I realize starting your own buisness is a risk, but if you do it based on reality (something people need, not just something you WANT to do) it really isn't much of a risk. In fact it's much more of a long term risk to NOT, if you're stuck in a dead end job and not putting away the kind of money you would need to keep yourself and your family safe in the future. It's hard to get out of ruts- especially comfortable and easy ones that dull us into the illusion of safety (I had a golden handcuffs job for a long time, so I know the feel). But anyone can be brave and better themselves. I wouldn't look down on people for not, but I won't stop encouraging them to try either. And I mean try in a REAL and hard way, not just keep on keeping on while trying to vote for free stuff.
It's just kind of fascinating that you think this^ has more "substance or logic in the real world" than what I wrote.
First of all, if it were true, don't you think it would be the case more often? If it were so easy and the risks weren't so big to completely be one's own boss, wouldn't more people be doing it? The fact that it's so rare kinda proves it's not as feasible as you claim.

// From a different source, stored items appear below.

Simulation summary

* Y$_{12}$Co$_{6}$Pd in Im-3, No. 204: r2SCAN meta-GGA Bader partial charge averaged over Y sites 1.22 e, Bader partial charge averaged over Co sites -1.82 e, Bader partial charge averaged over Pd sites -2.28 e
* CoRhSb$_{2}$ in P-3m1, No. 164: r2SCAN meta-GGA formation energy -0.27 eV atom⁻¹
* Zr$_{6}$CoPt$_{2}$ in Amm2, No. 38: r2SCAN meta-GGA reflectivity at 450 nm 54 %, reflectivity at 550 nm 57 %, reflectivity at 633 nm 57 %, reflectivity at 650 nm 57 %
* Zr$_{7}$Rh$_{2}$Pt$_{2}$ in Imm2, No. 44: r2SCAN meta-GGA 4d orbital population per Zr atom (occupied states) 3.0, DOS-weighted average of E − E$_{F}$ over occupied Zr 4d states -2.07 eV, 4d orbital population per Rh atom (occupied states) 8.3, DOS-weighted average of E − E$_{F}$ over occupied Rh 4d states -3.28 eV, 5d orbital population per Pt atom (occupied states) 8.8, DOS-weighted average of E − E$_{F}$ over occupied Pt 5d states -4.19 eV
* barium hexafluorohafnate (BaHfF$_{6}$) in Fm-3m, No. 225: r2SCAN meta-GGA energy separation between the two highest valence bands 0.00 eV
* Dy$_{4}$BIBr$_{4}$ in C2/m, No. 12: r2SCAN+rVV10 real part ε$_{1}$ of the complex permittivity for 633 nm light 6.5, imaginary dielectric function ε$_{2}$(633 nm) 3.7
* Co$_{3}$Ge in P6$_{3}$/mmc, No. 194: r2SCAN meta-GGA Im ε$_{inter}$ at ħω = 0.5 eV 69, Im ε$_{inter}$ at ħω = 0.75 eV 65, Im ε$_{inter}$ at ħω = 1 eV 41, Im ε$_{inter}$ at ħω = 1.25 eV 29, Im ε$_{inter}$ at ħω = 1.5 eV 23, Im ε$_{inter}$ at ħω = 2 eV 23
* ordered HfGe$_{0.5}$Si$_{0.5}$ in P2$_{1}$/m, No. 11: r2SCAN meta-GGA free-carrier plasma energy without interband screening 2.74 eV, minimum unscreened plasma energy over polarizations 2.58 eV, lowest plasmon excitation energy 18.65 eV, solar absorptivity of the opaque material 45 %, visible light transmission (VLT) through a 10 nm film 26 %, spectral width of the hyperbolic regime 0.00 eV
* Ti$_{4}$CrC$_{5}$ in R-3m, No. 166: r2SCAN meta-GGA magnetization M 0.00 μB/atom
* BaScCo$_{4}$P$_{4}$ in P4/mmm, No. 123: r2SCAN meta-GGA stiffness coefficient c$_{11}$ 224 GPa, stiffness coefficient c$_{12}$ 32.6 GPa, stiffness coefficient c$_{13}$ 77.7 GPa, stiffness coefficient c$_{33}$ 170 GPa, stiffness coefficient c$_{44}$ 72.0 GPa, stiffness coefficient c$_{66}$ 75.9 GPa
* Ca2BiIrO6 in P21/c: r2SCAN meta-GGA shortest Ir–O bond length 1.97 Å, shortest Bi–O bond length 2.28 Å, shortest Ca–O bond length 2.33 Å
* Cs(NH$_{3}$)OH in P2$_{1}$/c, No. 14: r2SCAN+rVV10 energy separation between the two highest valence bands 0.00 eV
* NiCu in Pnma, No. 62: r2SCAN meta-GGA formation energy 0.05 eV atom⁻¹
* PbPdF$_{4}$ in I4/mcm, No. 140: r2SCAN shifted to the HSE06 gap zero-frequency electronic refractive index 1.78, high-frequency relative permittivity 3.19, real refractive index (589 nm) 1.82, double refraction at long wavelengths 0.044, Δn at 589 nm 0.050, Abbe no. 28
* K$_{6}$GeBr$_{8}$ in R-3, No. 148: r2SCAN+rVV10 Bader partial charge averaged over K sites 0.84 e, Bader partial charge averaged over Ge sites 1.00 e, Bader partial charge averaged over Br sites -0.76 e
* Ca3OSe2 in C2/c: r2SCAN meta-GGA Bader partial charge averaged over Ca sites 1.51 e, Bader partial charge averaged over O sites -1.49 e, Bader partial charge averaged over Se sites -1.52 e
* NiAuSn$_{4}$ in P2$_{1}$/c, No. 14: r2SCAN meta-GGA calculated E$_{gap}$ with SO coupling 0.00 eV
* Cu$_{3}$ZrTe$_{4}$ in P-43m, No. 215: r2SCAN+rVV10 shortest Cu–Te bond length 2.63 Å, shortest Zr–Te bond length 2.75 Å
* Rh$_{5}$Ge$_{2}$As in Pbam, No. 55: r2SCAN meta-GGA free-carrier plasma energy without interband screening 2.27 eV, minimum unscreened plasma energy over polarizations 2.10 eV, lowest plasmon excitation energy 21.72 eV, solar absorptivity of the opaque material 44 %, visible light transmission (VLT) through a 10 nm film 21 %, spectral width of the hyperbolic regime 0.00 eV
* La$_{3}$CuAu$_{2}$ in Cmmm, No. 65: r2SCAN meta-GGA spectral width of the hyperbolic regime 0.00 eV, mean imaginary part of the interband dielectric function from 800 to 2500 nm 23
* Li$_{2}$(N$_{2}$H$_{4}$)(BH$_{4}$)$_{2}$ in P2$_{1}$2$_{1}$2$_{1}$, No. 19: HSE06 hybrid DFT calculated energy gap 7.74 eV
* CaSnSe$_{2}$ in P4/mmm, No. 123: HSE06 hybrid DFT calculated E$_{gap}$ with SO coupling 0.12 eV
* Y2CoS in Cmcm: r2SCAN meta-GGA volume per atom 21.4 Å^3/atom
* Y6C2TeS3 in C2/m: r2SCAN meta-GGA bulk elastic modulus 89 GPa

Granted, not everyone is inherently resourceful enough to know how and arguably that could account for some of it - but don't you think there would be at least a couple of self-help gurus out there cashing in on this if it were really possible to make some tutorial or run some seminar on how
anyone can be their own boss? It's a cash cow, and God only knows there's a demand for it. So why isn't that happening? There might be an occasional self-help book that makes a best seller list, but not in any enduring way. In fact, tutorials/seminars that do make such promises are largely stereotyped as fraudulent cons that only rubes would pay good money for - because historically, they
are mostly fraudulent cons that rubes payed good money for.
Until such a time that an approach to teaching that^ is tried and true enough to consistently yield successful results (not just "I did it, and I tradesman I know did it after seeing my example" - but actual widespread, enduring results across a large population of people and for all occupations), expecting all people to suddenly figure out how to be their own boss in the midst of our society moving in the opposite direction for a long time (with more and more mom and pops going out of business because of behemoths that swoop in with lower prices, and paying mom and pop far less to enable those lower prices) is an unrealistic 'solution' to the big people machine problem.